On the 13th of March we prepped the boat for another tropical cyclone that was approaching New Zealand from the north. As we were anchored in the SE side of Uruti Bay, with 40 meters of anchor chain deployed, we furled and stowed our new, large reacher sail, cleared the decks of all items. We measured and recorded distances to houses and large rocks on shore, and set the anchor alarm.
At 2:30 AM the winds were sustained 30 kts from the east, with 45 kt gusts and torrential rain. I could not sleep so was munching on a pistachio and cranberry biscotti with a glass of milk. All was well aboard ADAGIO, with her anchor holding securely. We were just coming off of a low tide, and we were interested an hour ago to see 1.8 m depth registered on the depth sounder. The wind must have been blowing the water out of the bay. The sounder was soon reading 3.2 m, as the boat was swinging around. She was not swinging very much, as she stays pretty much head to wind.
The forecast for later in the morning was for easterly 45 knots gusting to 60 knots, then easing to northeast 35 knots gusting to 50 knots this afternoon. I returned to bed and tried to pretend that the rocking of the boat was due to a gentle tropical breeze and not a Cat 2 Cyclone.
At 0830 hrs we were experiencing sustained winds in the 35 knots range then decreasing to 25 knots range – repeat. Our anchorage location was selected so that land friction would reduce the wind speeds, and of course to minimize the sea fetch to small waves. While we were experiencing 25 to 35 knots, the Okahu weather station, 6.25nm NE of us, was reporting 50 knots.
One of the bad things that can happen in this situation is to have a big headsail start unfurling at the top. To prevent this one of our preparations was to lower and stow our 1100 sq-ft reaching headsail. It’s larger than our mainsail, definitely not fun for it to become undisciplined. Our also-new Solent jib is much smaller and safe from unfurling unless winds are much stronger, more than 60 knots. To be sure, Dorothy tightened the jib sheets.

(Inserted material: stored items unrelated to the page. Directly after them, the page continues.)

Lattice="10.7907 0 0 -4.1503 9.9606 0 0 0 30" pbc="T T F"
Al 0 0 6
Al 4.15 0.83 6
Al 8.3 1.66 6
Al 1.66 2.49 6
Al 5.81 3.32 6
Al -0.83 4.15 6
Al 3.32 4.98 6
Al 7.471 5.81 6
Al 0.83 6.64 6
Al 4.98 7.471 6
Al -1.66 8.3 6
Al 2.49 9.131 6
Ru 2.075 0.415 7.496
Ru 6.225 1.245 7.496
Ru -0.415 2.075 7.496
Ru 3.735 2.905 7.496
Ru 7.886 3.735 7.496
Ru 1.245 4.565 7.496
Ru 5.395 5.395 7.496
Ru -1.245 6.225 7.496
Ru 2.905 7.056 7.496
Ru 7.055 7.886 7.496
Ru 0.415 8.716 7.496
Ru 4.565 9.546 7.496
Al 0 0 8.993
Al 4.15 0.83 8.993
Al 8.3 1.66 8.993
Al 1.66 2.49 8.993
Al 5.81 3.32 8.993
Al -0.83 4.15 8.993
Al 3.32 4.98 8.993
Al 7.471 5.81 8.993
Al 0.83 6.64 8.993
Al 4.98 7.471 8.993
Al -1.66 8.3 8.993
Al 2.49 9.131 8.993
Ru 2.075 0.415 10.489
Ru 6.225 1.245 10.489
Ru -0.415 2.075 10.489
Ru 3.735 2.905 10.489
Ru 7.886 3.735 10.489
Ru 1.245 4.565 10.489
Ru 5.395 5.395 10.489
Ru -1.245 6.225 10.489
Ru 2.905 7.056 10.489
Ru 7.055 7.886 10.489
Ru 0.415 8.716 10.489
Ru 4.565 9.546 10.489
Al 0.002 0.011 11.971
Al 4.146 0.836 12
Al 8.286 1.659 11.971
Al 1.663 2.478 11.976
Al 5.824 3.305 11.977
Al -0.823 4.163 11.989
Al 3.309 4.985 11.989
Al 7.461 5.811 11.972
Al 0.825 6.657 11.986
Al 4.99 7.464 11.969
Al -1.637 8.295 11.997
Al 2.475 9.118 11.995
Ru 2.1 0.377 13.539
Ru 6.204 1.194 13.543
Ru -0.43 2.105 13.506
Ru 3.741 2.928 13.505
Ru 7.915 3.744 13.515
Ru 1.245 4.562 13.521
Ru 5.363 5.371 13.521
Ru -1.257 6.221 13.526
Ru 2.915 7.051 13.514
Ru 7.089 7.905 13.509
Ru 4.542 9.537 13.496
Ru 0.412 8.765 13.575
Al 0.826 6.658 14.748
Al 10.777 0.024 14.758
Al 8.281 1.654 14.77
Al 1.667 2.47 14.756
Al 5.837 3.295 14.778
Al 7.442 5.812 14.772
Al 5.005 7.468 14.759
Al 4.134 0.886 15.066
Al -0.812 4.172 15.071
Al 3.288 4.98 15.07
Al -1.633 8.277 15.081
Al 2.5 9.092 15.095
H 8.007 6.093 16.914
C 4.062 1.265 17.047
H 5.217 3.135 16.969
C -0.74 4.096 17.09
C 3.245 5.13 17.084
C -1.802 8.052 17.104
C 2.678 9.02 17.107
H 4.613 6.847 17.199
H 3.067 1.705 17.258
H 1.158 3.004 17.253
H 2.3 5.644 17.345
H 6.9 7.444 17.308
H 8.156 0.791 17.421
H 2.659 7.956 17.4
H 4.849 9.199 17.417
H 6.143 1.724 17.542
H -0.281 1.983 17.475
H 9.02 3.995 17.483
H 3.159 4.13 17.544
H -0.379 5.076 17.459
C -2.881 7.048 17.494
H -0.814 7.746 17.495
H -2.032 9.048 17.531
H 1.766 9.451 17.549
H 4.081 0.32 17.613
C 5.149 2.194 17.572
H 5.359 5.303 17.636
C 0.132 2.986 17.68
C 4.42 5.876 17.71
C 3.908 9.688 17.727
H 7.942 6.707 18.541
H 4.976 2.551 18.603
H 0.266 3.069 18.774
H 4.266 6.129 18.774
H 0.826 6.936 18.848
H 3.894 9.686 18.832
H 6.884 9.136 19.375
H 2.518 1.742 19.537
H 4.548 0.18 19.816
H -1.296 5.976 19.937
C 0.753 6.715 19.926
H 1.216 5.725 20.079
H 6.51 6.718 20.207
Al -1.585 8.545 20.279
C -0.703 6.772 20.42
H 1.389 7.456 20.437
C -3.555 8.793 20.368
C 3.705 0.185 20.531
C 2.99 1.545 20.512
H 3.671 2.389 20.72
C 6.377 7.608 20.841
H 5.299 7.843 20.84
H -3.734 9.662 21.028
H 2.187 1.591 21.265
H 4.19 0.036 21.518
H -0.728 6.515 21.499
H 6.639 7.305 21.867

A slab (Al49C16H40Ru36), relaxed in rev-vdW-DF2 with the first 48 atoms held:
141
Lattice="10.7907 0 0 -4.1503 9.9606 0 0 0 30" pbc="T T F"
Al 0 0 6
Al 4.15 0.83 6
Al 8.3 1.66 6
Al 1.66 2.49 6
Al 5.81 3.32 6
Al -0.83 4.15 6
Al 3.32 4.98 6
Al 7.471 5.81 6
Al 0.83 6.64 6
Al 4.98 7.471 6
Al -1.66 8.3 6
Al 2.49 9.131 6
Ru 2.075 0.415 7.496
Ru 6.225 1.245 7.496
Ru -0.415 2.075 7.496
Ru 3.735 2.905 7.496
Ru 7.886 3.735 7.496
Ru 1.245 4.565 7.496
Ru 5.395 5.395 7.496
Ru -1.245 6.225 7.496
Ru 2.905 7.056 7.496
Ru 7.055 7.886 7.496
Ru 0.415 8.716 7.496
Ru 4.565 9.546 7.496
Al 0 0 8.993
Al 4.15 0.83 8.993
Al 8.3 1.66 8.993
Al 1.66 2.49 8.993
Al 5.81 3.32 8.993
Al -0.83 4.15 8.993
Al 3.32 4.98 8.993
Al 7.471 5.81 8.993
Al 0.83 6.64 8.993
Al 4.98 7.471 8.993
Al -1.66 8.3 8.993
Al 2.49 9.131 8.993
Ru 2.075 0.415 10.489
Ru 6.225 1.245 10.489
Ru -0.415 2.075 10.489
Ru 3.735 2.905 10.489
Ru 7.886 3.735 10.489
Ru 1.245 4.565 10.489
Ru 5.395 5.395 10.489
Ru -1.245 6.225 10.489
Ru 2.905 7.056 10.489
Ru 7.055 7.886 10.489
Ru 0.415 8.716 10.489
Ru 4.565 9.546 10.489
Al 4.135 0.841 11.972
Al 8.297 1.65 11.998
Al 1.649 2.472 11.97
Al 5.832 3.321 11.959
Al -0.811 4.15 11.983
Al 3.326 4.968 11.969
Al 7.458 5.833 11.984
Al 0.802 6.647 11.967
Al 4.998 7.513 11.992
Al -1.674 8.278 12
Al 2.521 9.12 11.974
Al 6.625 9.948 12.022
Ru 2.108 0.378 13.541
Ru 6.198 1.227 13.482
Ru -0.441 2.089 13.521
Ru 3.735 2.91 13.484
Ru 7.941 3.809 13.531
Ru 1.265 4.575 13.486
Ru 5.389 5.395 13.481
Ru 2.91 7.004 13.48
Ru 0.382 8.751 13.48
Ru -1.298 6.174 13.553
Ru 7.099 7.874 13.586
Ru 4.572 9.578 13.752
Al 1.662 2.48 14.72
Al 5.821 3.327 14.696
Al 0.804 6.654 14.724
Al 2.407 9.068 14.736
Al 8.233 1.783 14.843
Al 4.991 7.403 14.771
Al 0.093 0.028 14.913
Al -1.592 8.259 15.045
Al 4.138 0.872 15.057
Al -0.731 4.171 15.097
Al 3.35 4.938 15.062
Al 7.412 5.81 15.133
Al 4.643 9.791 16.629
H 7.526 2.411 16.712
H 0.898 0.136 16.835
H 6.222 4.62 16.942
H 2.766 8.033 16.937
C 4.248 1.27 17.049
H 0.466 3.028 16.974
C -0.455 3.645 17.045
C 2.933 4.894 17.039
H 0.61 6.858 16.959
C -1.288 7.951 17.017
H 6.682 0.958 17.083
H 4.839 2.208 17.055
H 2.166 4.104 17.08
C 7.143 5.231 17.078
H 4.299 7.28 17.146
C 7.662 1.437 17.242
H 9.559 2.879 17.193
H 2.358 5.826 17.196
H -1.853 7.026 17.202
H 2.173 1.98 17.261
H 7.941 4.49 17.254
H 0.784 8.599 17.282
H 6.765 8.618 17.316
C 6.591 9.707 17.27
C 3.738 8.196 17.446
C 0.141 7.73 17.477
H 4.873 0.545 17.595
H -1.757 8.716 17.65
C 2.972 1.488 17.852
H 4.53 3.843 18.129
H 2.561 0.533 18.198
C 3.87 4.717 18.231
H 6.199 6.843 18.249
C -0.349 4.499 18.311
H 0.575 5.092 18.321
H -1.189 5.198 18.419
H 4.519 5.587 18.37
C 6.956 6.052 18.361
H 0.232 7.474 18.548
C -0.076 0.319 18.705
H -0.044 1.417 18.699
C 7.753 1.842 18.729
H 3.121 2.118 18.745
H 7.883 6.55 18.679
H 8.649 2.435 18.952
H 6.877 2.454 19.005
C 3.48 8.136 18.959
H -0.331 3.876 19.225
H 3.306 4.586 19.173
H 6.635 5.417 19.204
H 2.976 7.199 19.248
H 9.813 0.015 19.254
H 2.832 8.964 19.283
H -3.362 9.919 19.287
H 7.765 0.967 19.391
H 4.412 8.195 19.543

A slab (Al49C16H40Ru36), relaxed in rev-vdW-DF2 with the first 48 atoms held:
141
Lattice="10.7907 0 0 -4.1503 9.9606 0 0 0 30" pbc="T T F"
Al 0 0 6
Al 4.15 0.83 6
Al 8.3 1.66 6
Al 1.66 2.49 6
Al 5.81 3.32 6
Al -0.83 4.15 6
Al 3.32 4.98 6
Al 7.471 5.81 6
Al 0.83 6.64 6
Al 4.98 7.471 6
Al -1.66 8.3 6
Al 2.49 9.131 6
Ru 2.075 0.415 7.496
Ru 6.225 1.245 7.496
Ru -0.415 2.075 7.496
Ru 3.735 2.905 7.496
Ru 7.886 3.735 7.496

The monohull sailboat to port of us found itself in difficulty, because their reacher headsail has come partially unfurled in the upper 1/3 of the luff. It was flapping noisily. This causes excess windage, causing the bow of the boat to blow off away from head to wind, putting enormous strain on the anchor system. The man and woman appeared on deck. He stood on the bow pulpit, without life vest or foul weather gear. They tried numerous techniques to corral the sail, without success. As innocent bystanders, we believed that they should lower the sail to the deck and lash it down. If the headsail halyard became jammed then they would be in a pickle. As wind piped up to 40 knots, and the top 1/3 of the leech of the headsail of the monohull is was flapping in the wind. If it should become shredded, then it would cause more problems. The owner turned on his engine and motored forward to relieve strain on the anchor. My adrenaline was surging just watching the drama. They had our sympathy. Later in the morning, the couple managed to find a lull in the wind, during which they unfurled then re-furled their headsail, and all seemed to be well.
Our friends Susan and Colin aboard the catamaran TABBY CAT, anchored just to port of us, had been watching the monohull drama. They suited up and lowered and stowed their reacher. They were wearing bright orange foul weather gear. He was wearing the trousers and she was wearing the jacket!
Last night (early this morning) at 0-dark-thirty, our anchor alarm sounded like a San Francisco Bay fog horn. We checked the chart on Steve’s iPad and the one on the laptop, and saw that as the wind blew for a short while from the ESE, the boat had moved out of the circle of safety. It had nothing to do with dragging anchor, just that it had been impossible to precisely mark where we dropped our anchor, and the circle of safety was slightly off center. Nice to know that the anchor alarm was working.
A large steel trader-type yacht, SIOME, owned by our friends Alan and Martha, had anchored behind us late last night. SIOME normally hangs on her mooring in Matauwhi Bay, so they must have decided that was too risky. This morning a big sport-fishing boat, much high windage, named ZEUS, anchored off of our starboard stern. Our friends Christine and Michel were aboard their 65-ft steel French schooner INIA and continue to ride quietly about 200m downwind of us.
The satellite image from the morning showed Cyclone LUSI breaking up as it crashed into New Zealand. Steve downloaded a new weather model which forecast 42 knots of wind, then slowly easing into the 30s and backing significantly during the next 24 hrs, about 10 degrees every 3 hours. This meant that the winds would become more northerly then northwesterly. We would have to re-anchor where there is protection from northwesterly winds forecast for tomorrow. The question then was: when should we make the move? We would be studying this issue throughout the day.